Payment Protection Insurance (PPI) was sold as an add-on for loans, mortgages and other financial products to help pay for any outstanding debts if you became sick or injured. However, it emerged that policies that included PPI were void and did not cover or add any value to the individual. As a result, the Government decided to refund everyone who had purchased PPI, giving them the right to a significant rebait in the region of a few hundred or thousand pounds.

With the UK banks putting aside £35 billion for PPI compensation, the industry quickly became big business and even today, one will notice PPI refund advertisements on the train, buses, radio and television.

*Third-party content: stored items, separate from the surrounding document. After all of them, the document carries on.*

{"formula": "CaFeSbO₅", "sg": "C2/c", "xc": "r²SCAN+U", "mean Bader basin volume (Ca) [Å³]": 12.6, "mean Bader basin volume (Fe) [Å³]": 9.6, "mean Bader basin volume (Sb) [Å³]": 8.8, "mean Bader basin volume (O) [Å³]": 14.7}
{"formula": "ordered ZnTe₀.₈Se₀.₂", "sg": "P3m1", "xc": "r²SCAN+rVV10", "mean Bader basin volume (Zn) [Å³]": 16.3, "mean Bader basin volume (Te) [Å³]": 38.6, "mean Bader basin volume (Se) [Å³]": 33.4}
{"formula": "SrTaO₃", "sg": "Pnma", "xc": "r2SCAN meta-GGA", "mean Bader basin volume (Sr) [Å³]": 16.3, "mean Bader basin volume (Ta) [Å³]": 9.9, "mean Bader basin volume (O) [Å³]": 13.0}
{"formula": "Na₂In₂B₂P₄O₁₆(OH)₂", "sg": "P2₁/c", "xc": "r2SCAN meta-GGA", "mean Bader basin volume (Na) [Å³]": 9.1, "mean Bader basin volume (In) [Å³]": 11.4, "mean Bader basin volume (H) [Å³]": 2.4, "mean Bader basin volume (B) [Å³]": 1.1, "mean Bader basin volume (P) [Å³]": 2.7, "mean Bader basin volume (O) [Å³]": 15.3}
{"formula": "Zr₂Ni₃AuAl₂", "sg": "P3m1", "xc": "r2SCAN meta-GGA", "mean Bader basin volume (Zr) [Å³]": 13.7, "mean Bader basin volume (Ni) [Å³]": 18.1, "mean Bader basin volume (Au) [Å³]": 25.5, "mean Bader basin volume (Al) [Å³]": 8.3}
{"formula": "Ba₄IrAuBr₂", "sg": "P2/m", "xc": "r²SCAN+rVV10", "mean Bader basin volume (Ba) [Å³]": 29.7, "mean Bader basin volume (Ir) [Å³]": 40.7, "mean Bader basin volume (Au) [Å³]": 41.8, "mean Bader basin volume (Br) [Å³]": 42.4}
{"formula": "Ca₃Pd₂As₃", "sg": "Cmcm", "xc": "r2SCAN meta-GGA", "mean Bader basin volume (Ca) [Å³]": 14.0, "mean Bader basin volume (Pd) [Å³]": 24.1, "mean Bader basin volume (As) [Å³]": 28.1}
{"formula": "BaSnSb", "sg": "P4/nmm", "xc": "r²SCAN+rVV10", "mean Bader basin volume (Ba) [Å³]": 29.1, "mean Bader basin volume (Sn) [Å³]": 38.3, "mean Bader basin volume (Sb) [Å³]": 47.7}
{"formula": "Tb2TeS2", "sg": "Immm", "xc": "r²SCAN+rVV10", "mean Bader basin volume (Tb) [Å³]": 16.9, "mean Bader basin volume (Te) [Å³]": 52.2, "mean Bader basin volume (S) [Å³]": 32.1}
{"formula": "Rb₂KMg₂F₇", "sg": "I4/mmm", "xc": "r2SCAN meta-GGA", "mean Bader basin volume (Rb) [Å³]": 24.1, "mean Bader basin volume (K) [Å³]": 17.0, "mean Bader basin volume (Mg) [Å³]": 4.5, "mean Bader basin volume (F) [Å³]": 14.5}
{"formula": "Mg₆IrPt₅", "sg": "Cmmm", "xc": "r2SCAN meta-GGA", "mean Bader basin volume (Mg) [Å³]": 5.0, "mean Bader basin volume (Ir) [Å³]": 25.9, "mean Bader basin volume (Pt) [Å³]": 25.5}
{"formula": "D0a MoNi₃", "xc": "r2SCAN meta-GGA", "mean Bader basin volume (Mo) [Å³]": 12.9, "mean Bader basin volume (Ni) [Å³]": 11.1}
{"formula": "C8H14O12Zn", "sg": "P-1", "xc": "r²SCAN+rVV10", "mean Bader basin volume (Zn) [Å³]": 8.8, "mean Bader basin volume (H) [Å³]": 2.9, "mean Bader basin volume (C) [Å³]": 7.8, "mean Bader basin volume (O) [Å³]": 15.5}
{"formula": "MgCoGe", "sg": "Pnma", "xc": "r2SCAN meta-GGA", "mean Bader basin volume (Mg) [Å³]": 5.8, "mean Bader basin volume (Co) [Å³]": 16.1, "mean Bader basin volume (Ge) [Å³]": 22.4}
{"formula": "Gd2Ni7", "sg": "R-3m", "xc": "r2SCAN meta-GGA", "mean Bader basin volume (Gd) [Å³]": 16.1, "mean Bader basin volume (Ni) [Å³]": 13.3}
{"formula": "Ge₃As₂Se₆", "sg": "R3̄m", "xc": "r²SCAN+rVV10", "mean Bader basin volume (Ge) [Å³]": 17.3, "mean Bader basin volume (As) [Å³]": 18.2, "mean Bader basin volume (Se) [Å³]": 26.4}
{"formula": "NaBeInF4", "sg": "P21/m", "xc": "r²SCAN+rVV10", "mean Bader basin volume (Na) [Å³]": 7.6, "mean Bader basin volume (Be) [Å³]": 1.3, "mean Bader basin volume (In) [Å³]": 30.0, "mean Bader basin volume (F) [Å³]": 15.2}
{"formula": "Fe₂Ni₃Ir₅", "sg": "C2/m", "xc": "r2SCAN meta-GGA", "mean Bader basin volume (Fe) [Å³]": 9.7, "mean Bader basin volume (Ni) [Å³]": 10.1, "mean Bader basin volume (Ir) [Å³]": 15.6}
{"formula": "La6MgGe2S14", "sg": "P3", "xc": "r2SCAN meta-GGA", "mean Bader basin volume (La) [Å³]": 20.8, "mean Bader basin volume (Mg) [Å³]": 5.7, "mean Bader basin volume (Ge) [Å³]": 12.1, "mean Bader basin volume (S) [Å³]": 28.1}
{"formula": "ScNi₅Al₇", "sg": "Imm2", "xc": "r2SCAN meta-GGA", "mean Bader basin volume (Sc) [Å³]": 11.2, "mean Bader basin volume (Ni) [Å³]": 19.6, "mean Bader basin volume (Al) [Å³]": 9.3}
{"formula": "CsFeAlH₆", "sg": "P312", "xc": "r2SCAN meta-GGA", "mean Bader basin volume (Cs) [Å³]": 37.7, "mean Bader basin volume (Fe) [Å³]": 11.7, "mean Bader basin volume (Al) [Å³]": 4.7, "mean Bader basin volume (H) [Å³]": 8.6}
{"formula": "MgPd₈Te₂", "sg": "C2/m", "xc": "r2SCAN meta-GGA", "mean Bader basin volume (Mg) [Å³]": 5.5, "mean Bader basin volume (Pd) [Å³]": 17.5, "mean Bader basin volume (Te) [Å³]": 20.4}
{"formula": "CaLa₃Co₈P₈", "sg": "P4/mmm", "xc": "r2SCAN meta-GGA", "mean Bader basin volume (Ca) [Å³]": 12.0, "mean Bader basin volume (La) [Å³]": 20.9, "mean Bader basin volume (Co) [Å³]": 11.5, "mean Bader basin volume (P) [Å³]": 17.9}
{"formula": "V₄MoMn₅", "sg": "P4/mmm", "xc": "r2SCAN meta-GGA", "mean Bader basin volume (V) [Å³]": 11.5, "mean Bader basin volume (Mo) [Å³]": 16.4, "mean Bader basin volume (Mn) [Å³]": 14.2}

Calculated properties

Compound & Symmetry & System & experiment & Functional & Remark & Result \\
\hline
Na$_{5}$I$_{3}$Br$_{2}$ & Immm & - & - & r2SCAN+rVV10 & - & atomic volume 29.9 A^3/atom \\
Zr$_{2}$CCl$_{2}$ & P$\bar{3}$m1 & - & - & r2SCAN meta-GGA & - & net magnetization 0.00 μB/atom \\
Be$_{4}$ThLaSi$_{4}$ & P4/mmm & - & - & r2SCAN meta-GGA & - & atomic volume 15.9 A^3/atom \\
Ag3Sb2Br9 & P3 & - & - & r2SCAN meta-GGA & - & ρ 4.57 g/cm^3; energy above the convex hull of competing phases 30 meV per atom; cohesive energy (E$_{coh}$) 2.39 eV/atom \\
Zn$_{2}$SrF$_{6}$ & P$\bar{3}$1m & temperature: 300 & - & Boltzmann equation in PET-MAD (on a structure that the potential relaxed and DFT didn't) & - & mean phonon thermal conductivity κ$_{ph}$ at 300 K from the Peierls-Boltzmann equation with a learned interatomic potential 3.00 W/(m K); largest eigenvalue of the κ$_{l}$ tensor at 300 K (MLIP + BTE) 3.30 W/(m K); lowest principal lattice thermal conductivity (LTC) at 300 K from a phonon BTE calculation with a machine learning potential (MLP) 2.60 W/(m K); ratio of maximum to minimum directional lattice thermal conductivity at 300 K from the Boltzmann transport equation with a machine learning interatomic potential 1.26; direction-averaged LTC in the isotopically pure limit at 300 K (MLP-based phonon BTE) 3.10 W/(m K); average fractional linewidth Γ/ω at T = 300 K from the phonon BTE with an ML potential 4.3 % \\
TaTe$_{4}$I & P$\bar{1}$ & - & - & r2SCAN+D4, averaged at 300 K & - & average hole effective mass 0.71 mₑ \\
Al$_{2}$Be$_{7}$S$_{10}$ & C2 & - & - & r2SCAN meta-GGA & - & atomic volume 16.1 A^3/atom \\
cristobalite-type BPO$_{4}$ & I$\bar{4}$ & - & - & HSE06 hybrid DFT & - & calculated minimum direct band gap 9.91 eV \\
Mg2Al2Se5 & P-3m1 & - & - & r2SCAN+rVV10 & without LO-TO splitting & highest-frequency Γ mode without LO–TO splitting 480 1/cm \\
NiF$_{2}$ & R$\bar{3}$m & - & - & r2SCAN+U & the magnetic order is undecided & net magnetization 0.67 μB/atom \\
BiPdK$_{2}$ & Cmcm & - & - & r2SCAN+rVV10 & - & ρ 5.05 g/cm^3; energy above the convex hull of competing phases 104 meV per atom; cohesive energy (E$_{coh}$) 2.53 eV/atom; DOS at the Fermi level 0.65 per eV per atom \\
NiLa & Cmcm & element: Ni & - & r2SCAN meta-GGA & - & average screening-induced shift of the nickel 2p3/2 level -0.11 eV \\
NaGe$_{3}$P$_{3}$ & Pmc2$_{1}$ & - & band gap = 2.06 eV (powder, diffuse reflectance) & an optimally tuned hybrid with spin-orbit coupling & - & calculated bandgap energy 1.92 eV \\
KAuCl3 & I4/m & - & - & r2SCAN+rVV10 & - & net magnetization 0.00 μB/atom \\
AuOBr & P21/c & - & - & r2SCAN+rVV10 & - & atomic volume 20.2 A^3/atom \\
ZnCuBa$_{3}$Sb$_{3}$ & R3 & - & - & r2SCAN meta-GGA & - & calculated bandgap energy 0.40 eV \\
Ca3SnS4 & Pm-3m & - & - & r2SCAN+rVV10 & - & net magnetization 0.00 μB/atom \\
LiMoS2 & P-1 & - & - & r2SCAN meta-GGA & - & high-frequency dielectric constant 11.68 \\
Al$_{2}$CaO$_{4}$ & P2$_{1}$/m & - & Al2CaO4 (P21/c): formation enthalpy = -2327 kJ/mol (298 K) & HSE06 hybrid DFT & - & enthalpy of formation -3.16 eV/atom \\
ZnBaF$_{4}$ & Cmc2$_{1}$ & - & - & r2SCAN meta-GGA & - & ρ 5.21 g/cm^3; energy above the convex hull of competing phases 2 meV per atom; cohesive energy (E$_{coh}$) 4.58 eV/atom \\
Au$_{2}$NaK$_{3}$As$_{2}$ & C2/m & - & - & HSE06 hybrid DFT & - & calculated minimum direct band gap 1.34 eV \\
Cd$_{2}$Ba & Imma & - & - & r2SCAN+rVV10 & - & solar absorptance of a flat surface 38 %; plasmonic FOM (−Re ε/Im ε) at 800 nm 0.25 \\
NaCdAs & Pca21 & - & - & r2SCAN meta-GGA & - & electron DOS mass 0.11 mₑ; minimum directional electron effective mass 0.09 mₑ; heaviest principal electron mass 0.14 mₑ; interband spacing to the next-higher band at the electron band edge 0.55 eV; DOS effective mass m$_{d}$* for holes 0.74 mₑ; minimum eigenvalue of the hole effective-mass tensor 0.30 mₑ \\
AlCsF$_{4}$ & P$\bar{6}$2m & - & volume = 16.12 Å³/atom (diffraction) & r2SCAN meta-GGA & - & atomic volume 16.0 A^3/atom \\
In$_{2}$Pd$_{3}$Sr & P6mm & - & - & r2SCAN meta-GGA & - & resistivity ρ at 300 K 9.2 μΩ cm \\
alpha-KTe & - & - & - & r2SCAN meta-GGA & - & net magnetization 0.00 μB/atom \\
MoP & P$\bar{6}$m2 & - & - & r2SCAN meta-GGA & - & phonon-limited resistivity at 300 K along the most conductive direction (r2SCAN) 9.09 μΩ cm; r2SCAN electrical resistivity anisotropy ratio (max/min) 1.38; Ziman resistivity ρ$_{e}$-ph at T = 77 K (r²SCAN) 0.96 μΩ cm; r2SCAN relative temperature coefficient of the electron-phonon resistivity, d(ln ρ)/dT, at 300 K 0.41 % per K; Drude mean free time of electrons at 300 K from the r2SCAN functional 14.5 fs; r2SCAN plasma frequency 5.51 eV \\
BeLi$_{2}$H$_{4}$ & Pmn2$_{1}$ & - & - & r2SCAN meta-GGA & without LO-TO splitting & highest-frequency Γ mode without LO–TO splitting 1737 1/cm \\
Be$_{2}$MgCl$_{6}$ & C2 & - & - & r2SCAN+rVV10 & - & wavenumber of the softest optical phonon 57 1/cm; max. Gamma-point phonon frequency (incl. LO/TO splitting) 631 1/cm; total hyperbolic bandwidth 228 1/cm; lowest polar phonon frequency 276 1/cm \\
Pb$_{5}$Ba$_{3}$S$_{8}$ & R$\bar{3}$m & - & - & r2SCAN+rVV10 & - & calculated minimum direct band gap 1.60 eV \\
PbLiNa$_{3}$ & R3m & - & - & r2SCAN+rVV10 & - & net magnetization 0.00 μB/atom \\
GaYS$_{2}$ & R$\bar{3}$m & - & - & r2SCAN+rVV10 & - & atomic volume 23.6 A^3/atom \\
Formula; Case; Functional; Remark; Result
SiF2CH3 adsorbed on Mo(110); -; rev-vdW-DF2; this method missed its lab check; formation energy (against CH4(g), SiH4(g), HF(g) and H2(g)) -3.58 eV
Ti(CH3NCH2)(N(CH3)2)3 adsorbed on Al-terminated γ-TiAl(110); -; r2SCAN+rVV10//rev-vdW-DF2; "the same calculation in rev-vdW-DF2 missed its lab check; the slab's lower magnetic state isn't used"; formation energy (against Ti(s), CH4(g), NH3(g) and H2(g)) 5.10 eV
CH3CH(CH2)NC(CH2)NC(CH3)CH3 adsorbed on Ni/Si-terminated NiSi(111); -; r2SCAN+rVV10//rev-vdW-DF2; "the same calculation in rev-vdW-DF2 missed its lab check; the surface itself rearranges"; formation energy (against CH4(g), NH3(g) and H2(g)) 6.33 eV
CCCHCC adsorbed on the Al-terminated θ-CuAl2(001) surface; -; optB88-vdW//rev-vdW-DF2; the same calculation in rev-vdW-DF2 missed its lab check; formation energy (against CH4(g) and H2(g)) 7.89 eV
CHCHCO adsorbed on the Rh(111) surface; -; RPBE//rev-vdW-DF2; the same calculation in rev-vdW-DF2 missed its lab check; formation energy (against CH4(g), H2O(g) and H2(g)) 4.66 eV
CHCCH/RuAl(100) (Al-terminated); -; optB88-vdW//rev-vdW-DF2; the same calculation in rev-vdW-DF2 missed its lab check; formation energy (against CH4(g) and H2(g)) 4.09 eV
Ir(CH2CHCHCH2) adsorbed on the Ir(211) surface; -; RPBE//rev-vdW-DF2; the same calculation in rev-vdW-DF2 missed its lab check; formation energy (against Ir(s), CH4(g) and H2(g)) 3.32 eV
H_O (one H on an O site) in amorphous In-Ga-Zn oxide with In:Ga:Zn = 4:2:3; mean over 3 sites with 1 In + 1 Ga + 1 Zn around the site, Fermi level at the conduction band minimum, against ½O2 and ½H2; DFT-HSE06; "a learned potential made the glass; not checked against measurements; some of its traps are shallow in r2SCAN, and may ionise in a larger cell"; formation energy (charge -1) 4.60 eV
hydrogen interstitial (H_i) in a-In-Ga-Zn-O with In:Ga:Zn = 1:3:6; mean over sites, Fermi level at the conduction band minimum, against ½H2; DD-PBE0; "a learned potential made the glass; not checked against measurements"; "formation energy (charge +1) -0.03 eV; formation energy (charge -1, counting only the hydride at -1) 0.27 eV"
MoCl2 on Si-terminated h-MoSi2(10-11); -; RPBE//rev-vdW-DF2; "the same calculation in rev-vdW-DF2 missed its lab check; a bond is so stretched that an adsorbate may be little more than its pieces; some starts fell apart, so it may be short-lived"; formation energy (against Mo(s), HCl(g) and H2(g)) -1.45 eV
AlFI/Al3Ta(110) (Al-terminated); -; optB88-vdW//rev-vdW-DF2; the same calculation in rev-vdW-DF2 missed its lab check; formation energy (against Al(s), HF(g), HI(g) and H2(g)) -3.64 eV
F on O's site in amorphous Ga-Zn oxide (Ga:Zn = 5:1); at an O site originally bonded to Ga at 1.85 Å, Ga at 1.85 Å, Ga at 1.89 Å, Fermi level at the conduction band minimum, against ½F2 and ½O2; DD-PBE0; "a learned potential made the glass; not checked against measurements; one site in one model; a lower form of another sort isn't counted"; formation energy (charge +1) 1.39 eV
WI adsorbed on the W(110) surface; -; optB88-vdW//rev-vdW-DF2; "the same calculation in rev-vdW-DF2 missed its lab check; a pose with a barely broken bond is lower; some starts fell apart, so it may be short-lived"; formation energy (against W(s), HI(g) and H2(g)) -0.84 eV
CH3CH(CH3)C(CH3)CH3 adsorbed on Ru(0001); -; optB88-vdW//rev-vdW-DF2; "the same calculation in rev-vdW-DF2 missed its lab check; some starts fell apart, so it may be short-lived"; formation energy (against CH4(g) and H2(g)) 3.17 eV
atomic H adsorbed on Si-terminated C54-TiSi2(111) precovered with 8.8 Br per nm²; 1.36 nm² of surface per periodic cell; rev-vdW-DF2; "this method missed its lab check on clean surfaces; the surface itself rearranges; the layer has a lower arrangement that the search missed; the search may have missed a lower arrangement of the layer; may include a further rebuilding of the surface; the layer is metastable"; "formation energy (against H2(g)) -0.39 eV; change in adsorption energy from the clean surface (positive if weaker) -0.13 eV"
CH3N adsorbed on the Ni(111) surface; -; RPBE//rev-vdW-DF2; the same calculation in rev-vdW-DF2 missed its lab check; formation energy (against CH4(g), NH3(g) and H2(g)) 1.26 eV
Computed values

gaseous TaCl4I⁻, doublet, anion of: tetrachloroiodotantalum by ωB97X-D3(BJ) => net atomic charge of tantalum in the Hirshfeld scheme 0.39 e, lowest Hirshfeld (stockholder) charge at any one chlorine centre -0.33 e, maximum Cl partial atomic charge (Hirshfeld) -0.21 e, net atomic charge of iodine in the Hirshfeld scheme -0.36 e, net Hirshfeld spin population at the Ta site 0.78, minimum Hirshfeld spin population on any Cl atom 0.00
gaseous TaCl5(PMe3)⁺, doublet, cation of: pentachloro(trimethylphosphine)tantalum by ωB97X-D3(BJ) => net atomic charge of tantalum in the Hirshfeld scheme 0.56 e, lowest Hirshfeld (stockholder) charge at any one chlorine centre -0.10 e, maximum Cl partial atomic charge (Hirshfeld) 0.02 e, Hirshfeld charge on the trimethylphosphine ligand 0.81 e, net Hirshfeld spin population at the Ta site 0.05, minimum Hirshfeld spin population on any Cl atom 0.01
gaseous TaCl5(NH3), name: amminepentachlorotantalum by ωB97X-D3(BJ) => net atomic charge of tantalum in the Hirshfeld scheme 0.56 e, lowest Hirshfeld (stockholder) charge at any one chlorine centre -0.18 e, maximum Cl partial atomic charge (Hirshfeld) -0.10 e, stockholder (Hirshfeld) charge on the ammine group 0.27 e
gaseous TaO(NH2)3⁻, doublet, anion of: triamidooxotantalum by ωB97X-D3(BJ) (remark: the ion is at best metastable) => net atomic charge of tantalum in the Hirshfeld scheme 0.44 e, net atomic charge of oxygen in the Hirshfeld scheme -0.56 e, q$_{min}$ (Hirshfeld, one amido ligand) -0.32 e, highest Hirshfeld charge on an NH2 ligand -0.25 e, net Hirshfeld spin population at the Ta site 0.80, net Hirshfeld spin population at the O site 0.01
gaseous Ta(iPr)F4, name: tetrafluoro(isopropyl)tantalum by ωB97X-D3(BJ) => net atomic charge of tantalum in the Hirshfeld scheme 0.90 e, Hirshfeld charge of the iPr ligand 0.00 e, lowest Hirshfeld (stockholder) charge at any one fluorine centre -0.24 e, maximum F partial atomic charge (Hirshfeld) -0.22 e
gaseous TaCl4(NMe2)⁺, doublet, cation of: tetrachloro(dimethylamido)tantalum by ωB97X-D3(BJ) => net atomic charge of tantalum in the Hirshfeld scheme 0.67 e, lowest Hirshfeld (stockholder) charge at any one chlorine centre -0.07 e, maximum Cl partial atomic charge (Hirshfeld) 0.00 e, partial charge of the N(CH₃)₂ ligand by Hirshfeld partitioning 0.46 e, net Hirshfeld spin population at the Ta site -0.01, minimum Hirshfeld spin population on any Cl atom 0.00
gaseous TaH2Cl3, name: trichlorodihydridotantalum by ωB97X-D3(BJ) => net atomic charge of tantalum in the Hirshfeld scheme 0.56 e, net charge on each H atom from Hirshfeld population analysis -0.10 e, lowest Hirshfeld (stockholder) charge at any one chlorine centre -0.13 e, maximum Cl partial atomic charge (Hirshfeld) -0.11 e
gaseous Ta(NH2)3⁻, doublet, anion of: triamidotantalum by ωB97X-D3(BJ) (remark: more diffuse functions might bind the anion more; the ion is at best metastable) => net atomic charge of tantalum in the Hirshfeld scheme -0.05 e, q$_{min}$ (Hirshfeld, one amido ligand) -0.34 e, highest Hirshfeld charge on an NH2 ligand -0.27 e, net Hirshfeld spin population at the Ta site 0.99, lowest integrated Hirshfeld spin density on an amido (NH2) ligand -0.02, highest Hirshfeld spin population of any NH2 group 0.02
gaseous TaF2(OH), name: difluoro(hydroxo)tantalum by ωB97X-D3(BJ) => net atomic charge of tantalum in the Hirshfeld scheme 0.54 e, net charge on each F atom from Hirshfeld population analysis -0.22 e, q$_{Hirshfeld}$(OH) -0.10 e
gaseous TaO2(OH)⁻, doublet, anion of: hydroxodioxotantalum by ωB97X-D3(BJ) => net atomic charge of tantalum in the Hirshfeld scheme 0.38 e, net Hirshfeld charge on each monatomic O ligand of the central Ta -0.56 e, q$_{Hirshfeld}$(OH) -0.27 e, net Hirshfeld spin population at the Ta site 0.98, Hirshfeld spin population on each terminal O atom bonded to the central Ta 0, Hirshfeld N$_α$ − N$_β$ for the hydroxo ligand 0.02
gaseous Ta(NMe2)5⁻, doublet, anion of: pentakis(dimethylamido)tantalum (PDMAT) by ωB97X-D3(BJ) (remark: the ion is at best metastable) => net atomic charge of tantalum in the Hirshfeld scheme 0.64 e, lowest Hirshfeld charge on a single dimethylamido ligand -0.35 e, maximum Hirshfeld charge among the dimethylamido ligands -0.30 e, net Hirshfeld spin population at the Ta site 0.75, lowest integrated Hirshfeld spin density on a dimethylamido (NMe2) ligand 0.02, highest Hirshfeld spin population of any NMe2 group 0.08
gaseous TaCl5, name: tantalum pentachloride by ωB97X-D3(BJ) => net atomic charge of tantalum in the Hirshfeld scheme 0.61 e, lowest Hirshfeld (stockholder) charge at any one chlorine centre -0.16 e, maximum Cl partial atomic charge (Hirshfeld) -0.10 e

However, the rapid demand of the product has created a huge claims compensation industry, which has subsequently led to aggressive cold calling and bombarding of emails and text messages. With the Financial Ombudsman Service (FOS) receiving around 3,000 complaints about PPI per week, the FCA finally put a deadline in place for all claims to be made - using Arnold Schwarzenegger as the face of their TV campaign.

With PPI claims coming close to an end, claims companies in the UK are looking for new industries to capitalise on and have set their sights on the rise of compensation claims in the payday loans industry

Claims companies are looking to help individuals recover legacy loans - ones that were taken out several years ago. Several payday loan borrowers were granted loans that they could not afford to repay, but they were still given funds by lenders potentially looking to add late charges and default fees. As per FCA regulation, all lenders providing consumer products must assess affordability through income and credit checking - and those that have not are liable to provide refunds.

In fact, Wonga.com has refunded over 300,000 borrowers in the last 4 years, which has come at a cost of £220 million. Earlier this week, the company received a £10 million bailout by its original investors to save the company from going into administration.